Keep them Entertained
Along the hike it is important to remember that you actually have your toddler with you. By this I mean to acknowledge them and get them really involved along the hike. Talk to them constantly and point out anything along the trail that may interest them. Things like colorful flowers or streams can really amaze a toddler and keep them distracted for the next thirty minutes. Also, just talk to them now and then. By doing this you will keep them distracted and not cause them to spaz due to epic boredom.
Bring Anything Important
A major step that is important to take when hiking with a toddler is to bring everything they (and you) need. You will want to bring wipes, diapers, a bottle or sippy cup, juice/powdered milk, extra clothing, a footy to keep them warm, blankets for sleeping, and food. You also do not need to pack a whole week’s supply of all this gear or else you will have a huge pack, so only bring what you need for the designated length of the trip.

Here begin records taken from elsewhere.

Benchmark for Bi2O2Se (I4/mmm)

Transverse speed of sound. Calculations give 1.772 km/s with PET-OMAD-S (machine-learned potential), 1.937 km/s with PBE+D3(BJ), 1.898 km/s with PBEsol and 1.683 km/s with r2SCAN. In the lab it is 1637 m/s, or 1.637 km/s.

Young's modulus. Calculations give 81.26 GPa with PET-OMAD-S (machine-learned potential), 74 GPa with r2SCAN, 93.23 GPa with AM05, 91.97 GPa with PBEsol, 66.06 GPa with SevenNet-0 (machine-learned potential), 89 GPa with r2SCAN+rVV10, 77.86 GPa with PET-MAD-S 1.6 (machine-learned potential), 83 GPa with r2SCAN+D4, 66.25 GPa with PW91, 92.3 GPa with PBE+D3(BJ), 50.89 GPa with MACE-MPA-0 (machine-learned potential), 68.24 GPa with PBE and 93.37 GPa with LDA. Experiment gives 59.9 GPa.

altaite (PbTe): calculated and measured properties

C11
- calculated, PBEsol: 126.3 GPa
- calculated, LAK: 90.3 GPa
- calculated, RPBE: 90.1 GPa
- calculated, PBE: 104.8 GPa
- calculated, r2SCAN: 115.6 GPa
- calculated, MACE-MPA-0 (machine-learned potential): 91.38 GPa
- calculated, HSE06: 116 GPa
- calculated, revPBE: 94 GPa
- calculated, LDA: 138.5 GPa
- calculated, optB88-vdW: 113 GPa
- calculated, PBE0: 116 GPa
- calculated, r2SCANh: 117 GPa
- calculated, rVV10: 109 GPa
- calculated, vdW-DF-cx: 125.5 GPa
- lab: 108 GPa (303.2 K, measured by Houston et al.)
How well do first-principles methods describe wolframite InTaO4 (P2/c)?

### Bulk modulus
| source | value | notes |
|---|---|---|
| r2SCAN | 190 GPa | calculated |
| PET-OMat, Reuss's bound at 300 K, on a structure that the potential relaxed and DFT didn't | 162 GPa | calculated |
| LDA | 193 GPa | calculated |
| rev-vdW-DF2 | 175 GPa | calculated |
| HSE06+D3 | 199 GPa | calculated |
| PBE0 | 193 GPa | calculated |
| AM05 | 178 GPa | calculated |
| HSE06 | 192 GPa | calculated |
| vdW-DF-cx | 178 GPa | calculated |
| PBE | 168 GPa | calculated |
| r²SCAN+rVV10 | 193 GPa | calculated |
| vdW-DF3-opt2 | 176 GPa | calculated |
| PBE+D3 | 173 GPa | calculated |
| PBEsol | 181.1 GPa | calculated |
| experiment | 179 GPa | wolframite |

### Volume
| source | value | notes |
|---|---|---|
| PW91 | 12.57 Å³/atom | calculated |
| LDA | 11.73 Å³/atom | calculated |
| PBE+D3 | 12.27 Å³/atom | calculated |
| PBE | 12.48 Å³/atom | calculated |
| MS0 | 12.17 Å³/atom | calculated |
| MACE-MPA-0+D3(BJ) (machine-learned potential) | 12.33 Å³/atom | calculated |
| PBEsol | 12.11 Å³/atom | calculated |
| PBE0 | 12.06 Å³/atom | calculated |
| revTPSS | 12.21 Å³/atom | calculated |
| mBEEF | 12.16 Å³/atom | calculated |
| r2SCAN | 12.09 Å³/atom | calculated |
| rVV10 | 12.59 Å³/atom | calculated |
| r²SCAN+D3(BJ)-ATM | 12.03 Å³/atom | calculated |
| PET-OMAD-S (machine-learned potential) | 12.09 Å³/atom | calculated |
| experiment | 11.98 Å³/atom | diffraction |

### Highest zone-center phonon (calculated without LO-TO splitting)
| source | value | notes |
|---|---|---|
| PBEsol | 803.9 cm⁻¹ | calculated |
| r²SCANh | 835 cm⁻¹ | calculated |
| HSE06 | 831 cm⁻¹ | calculated |
| PBE | 779.5 cm⁻¹ | calculated |
| PET-OMat-S (machine-learned potential) | 781.4 cm⁻¹ | calculated |
| HSE12s | 852.6 cm⁻¹ | calculated |
| r2SCAN | 820.4 cm⁻¹ | calculated |
| CHGNet 0.3.0 (machine-learned potential) | 741.5 cm⁻¹ | calculated |
| PET-OMAD-S (machine-learned potential) | 796.1 cm⁻¹ | calculated |
| experiment | 829 cm⁻¹ | powder, Raman scattering |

Comparing methods with experiment: band gap

nickeline (NiAs): calculated: DFT-HSE06 0.00 eV; LDA (VWN) 0.00 eV; DFT-r2SCAN 0.00 eV; RPBE+SOC 0.00 eV; DFT (LDA) 0.00 eV | lab: 0 eV (niccolite, metallic, no gap)
fluorite PrO2 (Fm-3m): calculated: PBEsol+U 0.00 eV; DFT (LDA) 0.00 eV; HSE03 0.00 eV; DFT-r2SCAN 0.00 eV; DFT-PBEsol 0.00 eV | lab: 2.0 eV (fluorite, powder, diffuse reflectance)
SrC6 (P63/mmc): calculated: r²SCAN+rVV10 0.00 eV; DFT-r2SCAN 0.00 eV | lab: 0 eV (a metal, no gap)
RbCuHfS3 (Cmcm): calculated: DFT-HSE06 1.66 eV; DFT-PBE 0.75 eV; DD-r²SCANH with spin-orbit coupling 1.91 eV; an optimally tuned hybrid with spin-orbit coupling 2.10 eV; DFT-r2SCAN 0.98 eV | lab: 1.7 eV (powder, diffuse reflectance)
LaLuO3 (Pnma): calculated: DFT-HSE06 6.36 eV; DFT-r2SCAN 4.65 eV; DFT-PBE 4.52 eV; ωB97X 11.41 eV; DFT (LDA) 4.11 eV | lab: 5.6 eV (optical gap, at an unstated temperature, on a single crystal)
PuPt3 (Pm-3m): calculated: DFT-PBE 0.00 eV; DFT-PBEsol 0.00 eV; DFT-HSE06 0.00 eV; LDA (VWN) 0.00 eV; DFT-r2SCAN 0.00 eV | lab: 0 eV (AuCu3 type, metallic, no gap)
CePtSi3 (I4mm): calculated: DFT-r2SCAN 0.00 eV | lab: 0 eV (BaNiSn3 type, a metal, no gap)
orthorhombic Ca3Mn2O7 (Cmc21): calculated: r²SCAN+U 1.58 eV; DFT-PBEsol 0.59 eV; DFT (LDA) 0.47 eV; DFT-HSE06 2.69 eV; DFT-r2SCAN 1.44 eV | lab: 1.29 eV (polycrystal, 295 K, diffuse reflectance)
vacancy-ordered double perovskite Cs2TiI6: calculated: mBJ 1.54 eV; DFT-r2SCAN 1.09 eV; optB88-vdW 0.82 eV; DFT-HSE06 1.79 eV; DFT-PBE 0.89 eV | lab: 1.02 eV (optical gap, powder, indirect optical onset)
HgO (Pnma): calculated: DFT-PBE 1.42 eV; DFT-HSE06 2.86 eV | lab: 2.15 eV (300 K); 2.19 eV (photoconductivity)
monoclinic ZnAs2: calculated: HSE12 1.17 eV; DFT (LDA) 0.21 eV; GW (G₀W₀@r²SCAN) 1.00 eV; DFT-HSE06 0.92 eV; DFT-PBE 0.23 eV | lab: 0.9 eV (298 K); 0.92 eV; 0.98 eV (300 K, exciton line in transmission plus binding energy); 1.05 eV (monoclinic, exciton optical spectroscopy)
SrIr2 (Fd-3m): calculated: SCAN 0.00 eV; DFT (LDA) 0.00 eV; DFT-PBEsol 0.00 eV; DFT-HSE06 0.00 eV; DFT-r2SCAN 0.00 eV | lab: 0 eV (Laves, a metal, no gap)
rock-salt CeS: calculated: DFT-PBEsol 0.00 eV; DFT-HSE06 0.00 eV; PBE+D3 0.00 eV; DFT (LDA) 0.00 eV; DFT-r2SCAN 0.00 eV | lab: 0 eV (cubic, metallic, no gap)
TeO2 (P41212): calculated: DD-r²SCANH with spin-orbit coupling 5.47 eV; r²SCAN+rVV10 3.77 eV; DFT-r2SCAN 3.80 eV; DFT-HSE06 4.62 eV; G0W0 with spin-orbit coupling 5.16 eV | lab: 3.69 eV (optical gap, from a Tauc plot for an indirect gap, at room temperature, by diffuse reflectance, on a powder)
Zn2In2S5 (P63mc): calculated: DD-r²SCANH with spin-orbit coupling 1.06 eV; r²SCAN+D3(BJ) 0.43 eV; DFT-HSE06 0.86 eV; PBE+D3(BJ) 0.18 eV; r²SCAN+rVV10 0.38 eV | lab: 2.5 eV (optical gap, hexagonal, 300 K, from fundamental absorption edge); 2.61 eV (powder, diffuse reflectance)
chalcopyrite ZnGeP2 (I-42d): calculated: DFT-PBE 1.14 eV; DFT-r2SCAN 1.43 eV; mBJ 1.88 eV; PBE0 2.58 eV; GW (G₀W₀@r²SCAN) 1.94 eV | lab: 2.2 eV (chalcopyrite, 0 K, direct); 2.0 eV (single crystal, absorption edge and electroreflectance); 2.1 eV (single crystal, 300 K); 2.05 eV (experimental pseudodirect gap quoted from Landolt-Börnstein)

When going on a hike with a toddler it is also vital to stay safe. You not only have to care for your life but also your precious toddler. Choose a trail that is very safe and does not have any potential hazards. Stay away from trails that require you to cross bodies of water or go down steep hills. Luckily there are lots of trails to choose from and most of them are very safe. If any situations that are dangerous do arrive, because life is unpredictable, just keep in mind to make the safest choice possible. If you have to just go back another day or choose a different trail, then do so. Don’t risk it!
By following all of these tips, you are sure to have a great time with you toddler! Also keep in mind to take care of you along the trip as well. You are not only going to be carrying your pack but also your child as well so it is important to keep hydrated. You are also going to be burning a lot of calories, so bring high calorie food for you as well to keep up. Good luck and happy backpacking!